I have a simple CUDA program here that performs a simple reduction:
#include <stdio.h>
#include <cuda_runtime.h>
// CUDA kernel for performing reduction (sum) of an array
__global__ void reduceSum(int *g_input, int *g_output, int n) {
extern __shared__ int s_data[];
// Each thread loads one element from global to shared memory
unsigned int tid = threadIdx.x;
unsigned int i = blockIdx.x * blockDim.x + threadIdx.x;
if (i < n) s_data[tid] = g_input[i];
else s_data[tid] = 0;
__syncthreads();
// Do reduction in shared memory
for (unsigned int s = blockDim.x / 2; s > 0; s >>= 1) {
if (tid < s) {
s_data[tid] += s_data[tid + s];
}
__syncthreads();
}
// Write result for this block to global memory
if (tid == 0) g_output[blockIdx.x] = s_data[0];
}
int main() {
int n = 1024;
int size = n * sizeof(int);
int *h_input, *h_output;
int *d_input, *d_output;
// Allocate host memory
h_input = (int*)malloc(size);
h_output = (int*)malloc(sizeof(int));
// Initialize input array
for(int i = 0; i < n; i++) {
h_input[i] = 1; // Example: fill with 1 for simplicity
}
// Allocate device memory
cudaMalloc((void **)&d_input, size);
cudaMalloc((void **)&d_output, sizeof(int));
// Copy from host to device
cudaMemcpy(d_input, h_input, size, cudaMemcpyHostToDevice);
// Launch the kernel
int threadsPerBlock = 256;
int blocksPerGrid = (n + threadsPerBlock - 1) / threadsPerBlock;
reduceSum<<<blocksPerGrid, threadsPerBlock, threadsPerBlock * sizeof(int)>>>(d_input, d_output, n);
// Copy result back to host
cudaMemcpy(h_output, d_output, sizeof(int), cudaMemcpyDeviceToHost);
printf("Sum is %d\n", *h_output);
// Cleanup
free(h_input);
free(h_output);
cudaFree(d_input);
cudaFree(d_output);
return 0;
}
Then I compile it using this command (which I believe is the correct one to generate OpenMP with all the optimization):
cgeist --cuda-gpu-arch=sm_75 --cuda-lower --cpuify="distribute.mincut" -scal-rep=0 -raise-scf-to-affine --inner-serialize=1 --function=* -O2 -I/home/ericxu233/CUDAtoX/Polygeist/build/projects/openmp/src/runtime -L/home/ericxu233/CUDAtoX/Polygeist/build/projects/openmp/libomptarget/ -resource-dir=/home/ericxu233/CUDAtoX/Polygeist/build/lib/clang/18 simple.cu -o simple
When I try to run the executable ./simple it shows that:
Sum is 0
but in fact according to the source code the sum should be 256 and my CUDA GPU run confirms this.

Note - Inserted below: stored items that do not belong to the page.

Simulation summary

## monoclinic Cu₂CdGeTe₂S₂ (space group No. 5)
an optimally tuned hybrid (PBE-based) results
tuned share of exact exchange at short range: 26.6 %
spread of the Wannier function that it's tuned on: 0.72 Å²

## tetragonal Zr₄NbN₄ (space group No. 87)
DFT (r2SCAN) results
net moment: 0.00 μB/atom

## cubic cadmium pyrotantalate (space group No. 227)
r2SCAN with the gap of HSE06, with independent particles results
film's extinction coefficient k at 365 nm: 0.00
film's refractive index n at 365 nm: 2.37

## monoclinic NaYMnWO₆ (space group No. 4)
r2SCAN+U, with HSE06's ε∞ results
static permittivity: 18.3

## orthorhombic MgZnGa₂(211) (space group No. 62)
DFT (r2SCAN) results
work function: 4.11 eV

## orthorhombic HoFe₆Ga₆ (space group No. 71)
r2SCAN+DMFT at 600 K with a fixed double counting results
remark: 4f levels left out
daylight transmittance of a metal's 10 nm film by DMFT: 23 %
paramagnet's gap in DMFT's optics: 0.0 eV
weight of the conductivity under 0.5 eV by DMFT, as a share of the bands': 67 %
absorption coefficient at 5000 nm by DMFT: 25.6 per μm
reflectance at 5000 nm by DMFT: 81 %
solar absorptance of a flat surface by DMFT: 42.1 %

## AgGe3Te4 (space group Pm)
Boltzmann equation in r2SCAN results
share of the lattice thermal conductivity that is tunnelling between modes at 300 K by the Boltzmann equation in r2SCAN: 28.00 %
mean width of the phonons, as a share of their frequency, in r2SCAN at 300 K: 4.9 %

## tetragonal Ba₈AuBi₅(211) (space group No. 82)
r2SCAN+rVV10 results
remark: perhaps lowered by a distortion
surface energy: 0.60 J/m2

## AuInTe2 (space group Ibam)
r2SCAN+rVV10, harmonic results
lowest optical phonon at Γ (negative if imaginary) by r2SCAN: 19 cm⁻¹
highest phonon at Γ without the LO shift by r2SCAN: 194 cm⁻¹
lowest phonon among the waves that double the cell (negative if imaginary) by r2SCAN: -15 cm⁻¹
most imaginary phonon (negative, or 0 if there is none) by r2SCAN: -15 cm⁻¹
top of the phonon spectrum by r2SCAN: 196 cm⁻¹

## tetragonal Li₃AuO₃ (space group No. 136)
DFT (r2SCAN) results
electronic permittivity by r2SCAN: 4.04

## MgHfPd (space group P4/nmm), compare: mixture
RPBE against the same mixture relaxed again results
energy in RPBE above the mixture of its competing phases: -10 meV per atom

## AgHg2BSe4 (space group I-4)
r2SCAN+rVV10 results
density: 7.31 g/cm³
energy above competing phases: 49 meV/atom
cohesive energy: 2.88 eV/atom

## tetragonal Ti₄TaN₅ (space group No. 87)
r2SCAN with the coupling to phonons results
Sommerfeld coefficient γ in r2SCAN: 18.00 mJ/(mol K²)

## monoclinic MnAuSe₄ (space group No. 10)
DFT (r2SCAN) results
density: 6.75 g/cm³
energy above competing phases: 31 meV/atom
cohesive energy: 3.14 eV/atom
states at Fermi level: 0.23 per eV per atom

## orthorhombic MgSiN2 (space group Pna21), temperature: 300
hybrid DFT (HSE06) results
lattice thermal conductivity along c at 300 K by the Boltzmann equation in HSE06: 60.85 W/(m K)
measured: thermal conductivity 21.9 W/(m K) (ceramic)

## GaSiO3 (space group C2/c), temperature: 300
Boltzmann equation in r2SCAN results
mean lattice thermal conductivity in r2SCAN at 300 K: 8.8 W/(m K)
lattice thermal conductivity in its worst direction at 300 K by the Boltzmann equation in r2SCAN: 5.22 W/(m K)
ratio of the best direction's lattice thermal conductivity to the worst's at 300 K by the Boltzmann equation in r2SCAN: 2.74
mean width of the phonons, as a share of their frequency, at 300 K by the Boltzmann equation in r2SCAN: 1.50 %
share of the lattice thermal conductivity that is tunnelling between modes at 300 K by the Boltzmann equation in r2SCAN: 3.00 %

## Fe2Co4GaSi (space group R-3m)
DFT (r2SCAN) results
volume: 11.1 Å³/atom

## tetragonal Ti₂WPd (space group No. 123)
DFT (r2SCAN) results
density: 10.20 g/cm³
energy above competing phases: -2 meV/atom
cohesive energy: 5.71 eV/atom
states at Fermi level: 0.63 per eV per atom

## orthorhombic Rb₂PbO₃ (space group No. 36)
r2SCANh results
static permittivity: 9.4

## diamond-cubic Ge (space group Fd-3m), gap: own, wavelength: 193, period: 100, width: 30, height: 150
Meep, on r2SCAN with the gap of VASP's r2SCAN+rVV10 results
wire-grid extinction ratio at 193 nm: 14.4 dB
wire-grid transmittance at 193 nm: 34 %

## orthorhombic Hf₃Cu₄Si₄ (space group No. 71)
DFT (r2SCAN) results
energy of formation: -0.54 eV/atom

## rhombohedral Y₃VO₆ (space group No. 148)
Meep, on r2SCAN with the gap of HSE06 results
wire-grid extinction ratio at 193 nm: 5.8 dB
wire-grid transmittance at 193 nm: 69 %

## triclinic RaP₈ (space group No. 2)
hybrid DFT (HSE06) results
computed least direct gap: 1.82 eV

## CaCrO4 (space group I41/amd), temperature: 300
Boltzmann equation in the hybrid HSE06 results
mean lattice thermal conductivity at 300 K by the Boltzmann equation in HSE06: 4.69 W/(m K)
lattice thermal conductivity in its worst direction at 300 K by the Boltzmann equation in HSE06: 4.01 W/(m K)
ratio of the best direction's lattice thermal conductivity to the worst's at 300 K by the Boltzmann equation in HSE06: 1.50
mean width of the phonons, as a share of their frequency, at 300 K by the Boltzmann equation in HSE06: 2.92 %
share of the lattice thermal conductivity that is tunnelling between modes at 300 K by the Boltzmann equation in HSE06: 8.10 %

Moreover, when I remove the optimization options "-scal-rep=0 -raise-scf-to-affine --inner-serialize= -O2", the executable run results in a segmentation fault.
I was wondering what am I doing wrong here? Is the CUDA to OpenMP flow not properly supported anymore?
Managed to solve this by explicitly declaring shared memory.